By Ashish Somani, Customer Solution Architect, C3 AI


To operate an industrial plant, companies regularly rely on edge devices to collect and transmit data from equipment or sensors within the facility. Companies looking to adopt modern software solutions — including AI applications for predictive maintenance in plants — often run into roadblocks from the restrictions edge devices set.

One company leading in digital transformation and AI innovation in the sustainable building solutions industry is Holcim, who uses C3 AI Reliability across multiple plants for predictive maintenance. To ensure plant control engineers can promptly respond to alerts while continuing to use existing systems and processes, Holcim worked with C3 AI to deploy C3 AI Reliability on edge devices. To do this, the teams created a customized configuration of the AI application, powered by Version 8 of the C3 AI Platform. The C3 AI Platform is designed to process data and deliver AI insights at scale for highly critical and high value business use cases, such as predictive maintenance, supply chain optimization, and sustainability management.
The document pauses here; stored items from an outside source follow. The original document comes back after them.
- Al3 Fe4 Si1 in P4/mmm, tetragonal: r2SCAN mean energy of a set of vacancies 1.12 eV
- La4Ga6O15 in Ima2, interstitial Cu: the study of a defect (r²SCAN, against HSE06's band edges) defect's formation energy in mid-gap, under the growth that favours it 1.35 eV, mid-gap cost of interstitial Cu from its element 1.35 eV
- Ge1 In3 O6 (0001) surface in R-3, rhombohedral: r2SCAN ionization potential 4.69 eV
- Bi2WO6 in Aea2, (100) surface: the study of adsorption in HSE06 (starting from r²SCAN's structures) adsorption energy of OH by HSE06 1.74 eV
- C2 Lu1 Nb1 in R-3m, rhombohedral, neutral carbon vacancy defect (Vac_C), C-rich: r2SCAN formation energy 0.62 eV
- C54 TiSi2, dilute limit of S doping: r2SCAN heat of solution of S on Si's site -0.30 eV, heat of solution of S on Si's site at saturation 1.41 eV, change of volume by one atom of S on Si's site -0.7 Å³, binding energy of S on Si's site with a vacancy 0.75 eV
- K3AsSe4 in Pnma: r2SCAN volume 32.3 Å³/atom
- Hf3 Ni3 Sb4 in I-43d, cubic: PBEsol magnetic moment 0.00 μB/atom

Running AI Applications on Edge Devices at Holcim

Currently, Holcim is monitoring thousands of sensors from critical equipment, including vertical roller mills that are vital to the company’s plants’ operations. Work to date has resulted in advancements in predictive maintenance and operational efficiency at scale, while enabling Holcim to achieve a step-change in asset lifecycle management, improved reliability, and capacity for its customers.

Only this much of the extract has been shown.